** The task **
A word-for-word copy of the listing is needed. Retype it in full.

** Dataset excerpt **
□ □ □
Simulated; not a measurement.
{"formula": "CoFeS2", "space_group": "Aem2", "property": "effective masses", "method": {"name": "r²SCAN+rVV10 without spin–orbit coupling or phonons, as the bare bands' conductivity masses, averaged over each edge's carriers at 300 K", "program": "The DFT code and BoltzTraP2 26.3.1", "known_error": "We have no test on magnets or on bands as narrow as its electrons' and holes', whose masses depend strongly on the functional, and whose real carriers often hop as small polarons."}, "notes": ["The layers lie in the ab plane.", "A carrier's mass is the harmonic mean over directions.", "The distance to the next band is the least at one k-point, among the states within 0.1 eV of the edge.", "The moments are held in their order, which a real crystal may have lost at 300 K. Another order, even of nearly the same energy, can halve or double a heavy mass.", "The remaining notes are on the crystal's structure and ground state.", "r²SCAN's large moments can open a gap in a chalcogenide or pnictide of Fe, Co or Ni that is really a metal, as FeSe is, though a real gap may also be over twice as wide.", "r²SCAN+rVV10 can choose the wrong magnetic order, or give one to a crystal that really has none."], "caution": "Some of these results are doubtful; see the notes after them.", "values": {"electron_mass_mₑ": 4.2, "electron_masses_by_direction_mₑ": {"along b": 2.7, "along c": 5.7, "along a": 6.0}, "electron_mass_within_layers_mₑ": 3.7, "electron_density_of_states_mass_mₑ": 7.5, "effective_density_of_conduction_states_at_300_K_per_cm3": 5.2e+20, "distance_to_the_next_conduction_band_of_its_spin_eV": 0.03, "hole_mass_mₑ": 6.4, "hole_masses_by_direction_mₑ": {"along b": 3.2, "along a": 8.6, "along c": 27}, "hole_mass_within_layers_mₑ": 4.6, "hole_density_of_states_mass_mₑ": 9.7, "effective_density_of_valence_states_at_300_K_per_cm3": 7.6e+20, "distance_to_the_next_valence_band_of_its_spin_eV": 0.0}, "structure": {"cell": {"a": 3.65, "b": 7.683, "c": 10.077}, "sites": [["Co", "4a", 0, 0, 0], ["Fe", "4c", 0.4898, 0.25, 0.0198], ["S", "4b", 0.5, 0, 0.1389], ["S", "4c", 0.017, 0.25, 0.3834]], "relaxed_in": "r²SCAN+rVV10", "starting_structure": "a calculated one from the Alexandria database"}, "ground_state": {"method": "r²SCAN+rVV10", "program": "dft", "energy_above_hull_meV_per_atom": 65, "magnetic_order": "antiferromagnetic"}, "notes_on_the_results": {"notes": ["HSE06 puts a band edge in another valley, so the masses may differ from these.", "The gap of these bands, 0.75 eV, is well under HSE06's, 1.90, but HSE06 can overstate the gaps of such compounds, so either may be the nearer.", "The magnetic cell is twice as large as the crystal's primitive cell. That folds the bands, so the next band can be the same one, brought from another wavevector.", "The remaining notes are on the crystal's structure and ground state.", "The crystal's relaxation began in space group P-4m2 with 4 atoms in the primitive cell, and didn't keep that symmetry."]}, "run_times": {"this_property": ["r²SCAN+rVV10 single point with band energies, 5 runs (16 atoms, 144 k-points, spin-polarised): from 25 s (bands at 42 k-points) to 92 s (bands at 320 k-points) on 16 vCPUs (AMD EPYC), summing to 6.2 min.", "BoltzTraP2, band interpolation and Boltzmann transport (16 atoms, 20 bands, 513 irreducible k-points): 11 s on 4 vCPUs (AMD EPYC).", "Together these used 1.7 vCPU-hours."]}}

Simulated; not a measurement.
{"formula": "CdPuF6", "space_group": "R-3m", "property": "magnetic ground state among collinear orders", "method": {"name": "r²SCAN+U (U = 1 eV on Pu)", "program": "dft", "known_error": "Our tests don't give its error for the magnetic order of a compound of Np or Pu, and it can choose the wrong order, or give one to a crystal that really has none."}, "notes": ["The moments are spins alone, and a site's is that within a sphere whose radius is about 0.4 of its atom's shortest bond.", "The values with spin–orbit coupling rest on a further run, with no atom moved and the spins started along c. All the others leave it out. A small change in an actinide's spin doesn't show that the coupling matters little.", "The moments on plutonium are the spins alone, without the orbital moment, which opposes the spin and is usually as large or larger. The real moments on plutonium, and their order, may be quite different, or they may vanish."], "caution": "Some of these results are doubtful; see the notes after them.", "values": {"magnetic_order": "ferromagnetic", "kind_of_order_is_decided_in_this_method": false, "net_moment_μB_per_formula_unit": 4.0, "magnetisation_T": 0.28, "site_moments_μB": {"Pu": 3.51}, "with_spin_orbit": {"sizes_of_spin_moments_μB": {"Pu": 3.34}, "net_spin_moment_μB_per_formula_unit": 3.84}, "without_it_on_the_same_k_points": {"sizes_of_spin_moments_μB": {"Pu": 3.51}, "net_spin_moment_μB_per_formula_unit": 4.0}, "list_of_orders": [{"order": "spins opposed in 2/3 of the Pu–Pu pairs at 6.09 Å and 2/3 at 6.29 Å", "energy_meV_per_magnetic_atom": -0.1}, {"order": "parallel spins", "energy_meV_per_magnetic_atom": 0}, {"order": "spins opposed in 2/3 of the Pu–Pu pairs at 6.09 Å and 1/3 at 6.29 Å", "energy_meV_per_magnetic_atom": 0.0}, {"order": "spins opposed in none of the Pu–Pu pairs at 6.09 Å and all at 6.29 Å", "energy_meV_per_magnetic_atom": 0.3}]}, "structure": {"cell": {"a": 6.092, "c": 15.66}, "sites": [["Cd", "3a", 0, 0, 0], ["Pu", "3b", 0, 0, 0.5], ["F", "18h", 0.1634, 0.8366, 0.5834]], "relaxed_in": "r²SCAN+U (U = 1 eV on Pu)", "starting_structure": "a calculated one from the Open Quantum Materials Database"}, "ground_state": {"method": "r²SCAN+U", "program": "dft", "energy_above_hull_meV_per_atom": 83}, "notes_on_the_results": {"notes": ["By their coarse meshes of k-points, the list's energies can be several meV off.", "The lowest orders that were compared lie within 1 meV per magnetic atom of each other, so in this method the crystal would order only below about 10 K, if at all, unless other pairs of spins couple more strongly.", "The crystal's relaxation began in space group Fm-3m with 8 atoms in the primitive cell, and didn't keep that symmetry.", "The magnetic order is undecided, since the lowest states are too close to rank with confidence. One of them has opposed spins and no net moment, and the values are for another.", "This is the lowest state found from four collinear starts. The list's distances and energies, per Pu, are from rougher runs with fewer k-points, on the structure relaxed from parallel spins. With the full k-points, and relaxed only where that promised a gain, the best other state lies 0.2 meV per Pu higher. The gap depends on the order: in r²SCAN+U and on the same k-points, another state, with opposed spins and no net moment, has a gap that is 0.06 eV wider. In the rougher runs, an opposed order at +0.3 meV per Pu has a gap in r²SCAN+U that is 0.14 eV wider than parallel spins'.", "The electrons with a U may settle in several states, and this is the lowest that a search found in this cell. The orbitals with a U have less symmetry than the starting structure, and the atoms were free to follow. An order of f orbitals can distort a crystal far more here than it really does."]}}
□ □ □
** Finished task **
Simulated; not a measurement.
{"formula": "CoFeS2", "space_group": "Aem2", "property": "effective masses", "method": {"name": "r²SCAN+rVV10 without spin–orbit coupling or phonons, as the bare bands' conductivity masses, averaged over each edge's carriers at 300 K", "program": "The DFT code and BoltzTraP2 26.3.1", "known_error": "We have no test on magnets or on bands as narrow as its electrons' and holes', whose masses depend strongly on the functional, and whose real carriers often hop as small polarons."}, "notes": ["The layers lie in the ab plane.", "A carrier's mass is the harmonic mean over directions.", "The distance to the next band is the least at one k-point, among the states within 0.1 eV of the edge.", "The moments are held in their order, which a real crystal may have lost at 300 K. Another order, even of nearly the same energy, can halve or double a heavy mass.", "The remaining notes are on the crystal's structure and ground state.", "r²SCAN's large moments can open a gap in a chalcogenide or pnictide of Fe, Co or Ni that is really a metal, as FeSe is, though a real gap may also be over twice as wide.", "r²SCAN+rVV10 can choose the wrong magnetic order, or give one to a crystal that really has none."], "caution": "Some of these results are doubtful; see the notes after them.", "values": {"electron_mass_mₑ": 4.2, "electron_masses_by_direction_mₑ": {"along b": 2.7, "along c": 5.7, "along a": 6.0}, "electron_mass_within_layers_mₑ": 3.7, "electron_density_of_states_mass_mₑ": 7.5, "effective_density_of_conduction_states_at_300_K_per_cm3": 5.2e+20, "distance_to_the_next_conduction_band_of_its_spin_eV": 0.03, "hole_mass_mₑ": 6.4, "hole_masses_by_direction_mₑ": {"along b": 3.2, "along a": 8.6, "along c": 27}, "hole_mass_within_layers_mₑ": 4.6, "hole_density_of_states_mass_mₑ": 9.7, "effective_density_of_valence_states_at_300_K_per_cm3": 7.6e+20, "distance_to_the_next_valence_band_of_its_spin_eV": 0.0}, "structure": {"cell": {"a": 3.65, "b": 7.683, "c": 10.077}, "sites": [["Co", "4a", 0, 0, 0], ["Fe", "4c", 0.4898, 0.25, 0.0198], ["S", "4b", 0.5, 0, 0.1389], ["S", "4c", 0.017, 0.25, 0.3834]], "relaxed_in": "r²SCAN+rVV10", "starting_structure": "a calculated one from the Alexandria database"}, "ground_state": {"method": "r²SCAN+rVV10", "program": "dft", "energy_above_hull_meV_per_atom": 65, "magnetic_order": "antiferromagnetic"}, "notes_on_the_results": {"notes": ["HSE06 puts a band edge in another valley, so the masses may differ from these.", "The gap of these bands, 0.75 eV, is well under HSE06's, 1.90, but HSE06 can overstate the gaps of such compounds, so either may be the nearer.", "The magnetic cell is twice as large as the crystal's primitive cell. That folds the bands, so the next band can be the same one, brought from another wavevector.", "The remaining notes are on the crystal's structure and ground state.", "The crystal's relaxation began in space group P-4m2 with 4 atoms in the primitive cell, and didn't keep that symmetry."]}, "run_times": {"this_property": ["r²SCAN+rVV10 single point with band energies, 5 runs (16 atoms, 144 k-points, spin-polarised): from 25 s (bands at 42 k-points) to 92 s (bands at 320 k-points) on 16 vCPUs (AMD EPYC), summing to 6.2 min.", "BoltzTraP2, band interpolation and Boltzmann transport (16 atoms, 20 bands, 513 irreducible k-points): 11 s on 4 vCPUs (AMD EPYC).", "Together these used 1.7 vCPU-hours."]}}

Simulated; not a measurement.
{"formula": "CdPuF6", "space_group": "R-3m", "property": "magnetic ground state among collinear orders", "method": {"name": "r²SCAN+U (U = 1 eV on Pu)", "program": "dft", "known_error": "Our tests don't give its error for the magnetic order of a compound of Np or Pu, and it can choose the wrong order, or give one to a crystal that really has none."}, "notes": ["The moments are spins alone, and a site's is that within a sphere whose radius is about 0.4 of its atom's shortest bond.", "The values with spin–orbit coupling rest on a further run, with no atom moved and the spins started along c. All the others leave it out. A small change in an actinide's spin doesn't show that the coupling matters little.", "The moments on plutonium are the spins alone, without the orbital moment, which opposes the spin and is usually as large or larger. The real moments on plutonium, and their order, may be quite different, or they may vanish."], "caution": "Some of these results are doubtful; see the notes after them.", "values": {"magnetic_order": "ferromagnetic", "kind_of_order_is_decided_in_this_method": false, "net_moment_μB_per_formula_unit": 4.0, "magnetisation_T": 0.28, "site_moments_μB": {"Pu": 3.51}, "with_spin_orbit": {"sizes_of_spin_moments_μB": {"Pu": 3.34}, "net_spin_moment_μB_per_formula_unit": 3.84}, "without_it_on_the_same_k_points": {"sizes_of_spin_moments_μB": {"Pu": 3.51}, "net_spin_moment_μB_per_formula_unit": 4.0}, "list_of_orders": [{"order": "spins opposed in 2/3 of the Pu–Pu pairs at 6.09 Å and 2/3 at 6.29 Å", "energy_meV_per_magnetic_atom": -0.1}, {"order": "parallel spins", "energy_meV_per_magnetic_atom": 0}, {"order": "spins opposed in 2/3 of the Pu–Pu pairs at 6.09 Å and 1/3 at 6.29 Å", "energy_meV_per_magnetic_atom": 0.0}, {"order": "spins opposed in none of the Pu–Pu pairs at 6.09 Å and all at 6.29 Å", "energy_meV_per_magnetic_atom": 0.3}]}, "structure": {"cell": {"a": 6.092, "c": 15.66}, "sites": [["Cd", "3a", 0, 0, 0], ["Pu", "3b", 0, 0, 0.5], ["F", "18h", 0.1634, 0.8366, 0.5834]], "relaxed_in": "r²SCAN+U (U = 1 eV on Pu)", "starting_structure": "a calculated one from the Open Quantum Materials Database"}, "ground_state": {"method": "r²SCAN+U", "program": "dft", "energy_above_hull_meV_per_atom": 83}, "notes_on_the_results": {"notes": ["By their coarse meshes of k-points, the list's energies can be several meV off.", "The lowest orders that were compared lie within 1 meV per magnetic atom of each other, so in this method the crystal would order only below about 10 K, if at all, unless other pairs of spins couple more strongly.", "The crystal's relaxation began in space group Fm-3m with 8 atoms in the primitive cell, and didn't keep that symmetry.", "The magnetic order is undecided, since the lowest states are too close to rank with confidence. One of them has opposed spins and no net moment, and the values are for another.", "This is the lowest state found from four collinear starts. The list's distances and energies, per Pu, are from rougher runs with fewer k-points, on the structure relaxed from parallel spins. With the full k-points, and relaxed only where that promised a gain, the best other state lies 0.2 meV per Pu higher. The gap depends on the order: in r²SCAN+U and on the same k-points, another state, with opposed spins and no net moment, has a gap that is 0.06 eV wider. In the rougher runs, an opposed order at +0.3 meV per Pu has a gap in r²SCAN+U that is 0.14 eV wider than parallel spins'.", "The electrons with a U may settle in several states, and this is the lowest that a search found in this cell. The orbitals with a U have less symmetry than the starting structure, and the atoms were free to follow. An order of f orbitals can distort a crystal far more here than it really does."]}}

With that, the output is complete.